Twenty-three routes were cancelled Monday due to a driver shortage.
"There were a few drivers who just decided overnight not to go back," said Sudbury Student Services Consortium's executive director Renee Boucher. "Unfortunately, there were a lot of social media discussions yesterday and some drivers were receiving calls from parents that they had transported in the past and those parents were saying, 'How can you drive a bus?' 'It's going to be awful and dangerous,' and so some of these drivers were peer-pressured into quitting."
Boucher said it's unfortunate, given most of her drivers told her after their runs were done on Tuesday that it wasn't that bad.
She said many misconceptions have been circulating over the buses running at capacity. Boucher said most are running at under capacity and most children are not sitting three to a seat, as some have suggested.
"Nothing changes. We didn't sit three to a seat last year and we're definitely not going to do it this year," said Boucher. "What we're seeing is a reduction of children on our buses, so where possible, we distance the children on buses and parents don't need to worry about overloaded to capacity. Most runs are not."
Short of those few challenges, most drivers are telling her the first day of school was a big success. She said it's important to note they'll still be tweaking some of the problems they've found in the coming days.
"I've spoken to operators who said it went well, even with the masks and the shields, you know everyone sanitizing hands while they're on buses. They said it was better than what they had expected," said Boucher.
One of the issues was a new application they just started using five days ago that allows parents to see the assigned seats. Boucher said there was some confusion because it looked like buses were fuller than they actually were. In some cases, buses serve more than one school and the app wasn't making that very clear.
The app also sat children by bus stop location and sometimes by grade, which would break up some siblings, so they're currently working to address the issue.
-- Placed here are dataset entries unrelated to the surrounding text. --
Compound	Symmetry	System	Functional	Remark	Result
a-P<sub>53</sub>Te<sub>47</sub> (at.%)	-	-	ML-r²SCAN+rVV10	a learned potential made the glass	density (d) 4.52 g/cm^3
tetragonal PAgZn<sub>2</sub>(102) surface	P4/mmm, no. 123	-	ML-r2SCAN	-	surface formation energy 0.43 J/m²
MgCo2Si5Ni2Ir	I4/mmm	-	ML-PBEsol	-	bulk modulus B<sub>0</sub> 189 GPa
amorphous As87Al13 oxide	-	-	an ML model of a learned potential	-	mass per unit volume 3.40 g/cm^3
a-SiO<sub>2</sub>–P<sub>2</sub>O<sub>5</sub>–ZnO–La<sub>2</sub>O<sub>3</sub> (63.6 mol% SiO<sub>2</sub>, 11.9 mol% P<sub>2</sub>O<sub>5</sub>, 22.7 mol% ZnO, 1.7 mol% La<sub>2</sub>O<sub>3</sub>)	-	-	ML-r²SCAN+rVV10	a learned potential made the glass	E<sub>form</sub> -2.66 eV per atom
tetragonal Sr<sub>3</sub>Sc<sub>3</sub>Sb<sub>4</sub>	P4/m, no. 83	-	ML-r2SCAN	-	E<sub>f</sub> -1.06 eV per atom
BaNiOSe	P63mc	at 300 K	ML-r2SCAN	-	isotopically pure κ<sub>ph</sub> 4.8 W m⁻¹ K⁻¹
Bi<sub>0.5</sub>La<sub>0.5</sub>ScO<sub>3</sub>–KSb<sub>0.5</sub>Nb<sub>0.5</sub>O<sub>3</sub> heterointerface on SrZr<sub>0.75</sub>Sn<sub>0.25</sub>O<sub>3</sub>(001)	-	-	an ML model of a dielectric-dependent hybrid + SOC	this method failed a lab check	valence band offset E<sub>v</sub>(first layer) − E<sub>v</sub>(second layer) 0.80 eV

Estimates, from a fitted model

For each compound: ML-estimated bulk modulus [GPa]; ML-estimated average atomic volume [Å³]; ML-estimated coefficient of linear thermal expansion [10⁻⁶/K]; ML-estimated Debye temperature [kelvin]; ML-estimated formation enthalpy [eV/atom]
Gd$_{12}$GeNi$_{6}$: 56 24.0 13.9 200 -0.39
B$_{4}$ILaO$_{8}$: 55 14.23 14.4 350 -2.68
ytterbium vanadium germanide (YbVGe) (P6$_{3}$/mmc): 85 18.97 12.8 260 -0.58
Zn(BrO$_{3}$)$_{2}$: 20.8 14.84 35.4 240 -0.36
barium lanthanum magnesium oxide (Ba$_{0.19}$La$_{0.81}$MgO$_{2.833}$): 128 12.98 12.1 470 -3.28
RbBSi$_{3}$O$_{8}$ (P$\bar{1}$): 64 13.02 11.7 530 -2.98
terbium gallium oxide (TbGaO$_{3}$): 188 11.34 8.8 510 -3.12
holmium iridium selenide (Ho$_{2}$Ir$_{2}$Se$_{7}$): 85 21.3 9.8 220 -1.10
Sn-Mo compound Sn$_{7}$Mo$_{3}$: 108 20.9 12.4 270 -0.04
rubidium iridium oxide (Rb$_{2}$IrO$_{3}$): 46.8 18.56 22.0 220 -1.33
Zr$_{3}$SiC$_{2}$: 174 14.82 7.8 600 -1.01
yttrium silver selenide (YAgSe$_{2}$): 54 24.8 13.0 210 -1.39
vanadium selenide (V$_{4}$Se$_{10}$): 43.7 20.5 15.0 220 -0.64
lithium silver oxide (Li$_{2}$AgO$_{3}$): 72 9.99 20.4 410 -1.18
Mg$_{3}$Sb$_{0.985}$Y$_{0.01}$Bi$_{0.995}$Te$_{0.01}$: 43.1 26.6 20.6 190 -0.43
Li$_{5}$Y$_{4}$HfNiPd$_{4}$: 63 19.37 17.4 220 -0.50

1. CaSnS3 (Pnma, no. 62), Ca vacancy defect (Vac(Ca)), at the allowed chemical potentials that minimize its formation energy: ML-r2SCAN with HSE06 band edges (remark: further charges may be stable) formation energy (E_F = E_g/2) 1.51 eV
2. RaBSeS (Cc, no. 9), B vacancy defect (Vac(B)), at the allowed chemical potentials that minimize its formation energy: ML-r2SCAN with HSE06 band edges (remark: further charges may be stable) formation energy (E_F = E_g/2) 1.05 eV
3. Cu2CdSnS4 (I-42m, no. 121), Mg-for-Cu substitution (Mg(Cu)), at the allowed chemical potentials that minimize its formation energy: ML-r2SCAN with HSE06 band edges (remark: further charges may be stable) formation energy (E_F = E_g/2) 0.34 eV
4. K2Mg3ZrZn10Se16 (P-4m2, no. 115), Nd-for-Mg substitution (Nd(Mg)), at the allowed chemical potentials that minimize its formation energy: ML-r2SCAN+rVV10 with HSE06 band edges (remark: further charges may be stable) formation energy (E_F = E_g/2) 0.95 eV
5. Ca3Al2As4 (C2/c, no. 15), As vacancy defect (Vac(As)), at the allowed chemical potentials that minimize its formation energy: ML-r2SCAN with HSE06 band edges (remark: further charges may be stable) formation energy (E_F = E_g/2) 1.83 eV
6. P2Te2S (C2/m, no. 12), Cl-for-S substitution (Cl(S)), at the allowed chemical potentials that minimize its formation energy: ML-r2SCAN+rVV10 with HSE06 band edges (remark: further charges may be stable) formation energy (E_F = E_g/2) 0.55 eV
7. KNa2Sb (Fm-3m, no. 225), H interstitial defect (H(i)): an ML model of the study of a defect (r2SCAN+rVV10, against HSE06's band edges) (remark: further charges may be stable) ΔE_f of the defect at midgap under optimal growth conditions for its formation 1.56 eV
8. Bi7Ta3O18 (P1, no. 1), Ru interstitial defect (Ru(i)): an ML model of the study of a defect (r2SCAN, against HSE06's band edges) (remark: further charges may be stable) ΔE_f of the defect at midgap under optimal growth conditions for its formation 1.88 eV
9. KTlSc2S4 (P21/c, no. 14), S vacancy defect (Vac(S)), at the allowed chemical potentials that minimize its formation energy: ML-r2SCAN with HSE06 band edges (remark: further charges may be stable) formation energy (E_F = E_g/2) 1.87 eV
10. ZnMoO4 (P2/c), N on O's site, in the growth that favours it most: ML-r2SCAN with HSE06 band edges (remark: further charges may be stable) formation energy (E_F = E_g/2) 3.00 eV
11. MgGeP2 (I-42d, no. 122), Ni-for-Mg substitution (Ni(Mg)): an ML model of the study of a defect (r2SCAN, against HSE06's band edges, with one trapped carrier's self-interaction removed) (remark: further charges may be stable) ΔE_f of the defect at midgap under optimal growth conditions for its formation 1.42 eV
12. PdPt4S5 (Cccm), Pt on Pd's site, in the growth that favours it most: ML-r2SCAN with HSE06 band edges (remark: further charges may be stable) formation energy (E_F = E_g/2) 0.18 eV
13. AgPdO2 (Pmna, no. 53), O vacancy defect (Vac(O)), at the allowed chemical potentials that minimize its formation energy: ML-r2SCAN with HSE06 band edges (remark: further charges may be stable) formation energy (E_F = E_g/2) 1.14 eV
14. GaAlP2 (R3m), Ir on Ga's site, in the growth that favours it most: ML-r2SCAN with HSE06 band edges (remark: further charges may be stable) formation energy (E_F = E_g/2) 2.74 eV
15. ZnAlAsTe (R3m, no. 160), C-for-As substitution (C(As)), at the allowed chemical potentials that minimize its formation energy: ML-r2SCAN with HSE06 band edges (remark: further charges may be stable) formation energy (E_F = E_g/2) 1.29 eV
16. Mg8Cd8TeS15 (P-4m2, no. 115), Mg vacancy defect (Vac(Mg)), at the allowed chemical potentials that minimize its formation energy: ML-r2SCAN+rVV10 with HSE06 band edges (remark: further charges may be stable) formation energy (E_F = E_g/2) 1.68 eV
## C₁₁H₁₀Cl₂N₂O₉ (P2₁2₁2, #18)
ML-HSE06 hybrid DFT results
ε∞: 2.7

She said thousands of requests came in after the deadline and they're now in the process of trying to log each individual one and make sure all concerns are addressed.
There has also been some confusion with parents both opting in for school transportation and virtual learning, which has slowed the process down.
United Food and Commercial Workers Local 175 and 633 don't represent school bus drivers in Greater Sudbury, but recently raised concerns of the drivers they represent in both Sault Ste. Marie and Timmins.
Spokesperson Tim Deelstra said the Ford government's framework doesn't provide for safety and he has concerns for both their members and the children.
"It's not a surprise to hear there are shortages," said Deelstra. "We knew this was coming and the government could have done a better job. It doesn't jive with the best advice we're getting right now from public health."
In the meantime, with 25 school buses now parked, Boucher and the consortium are now working to get those drivers they have in training certified and out on routes.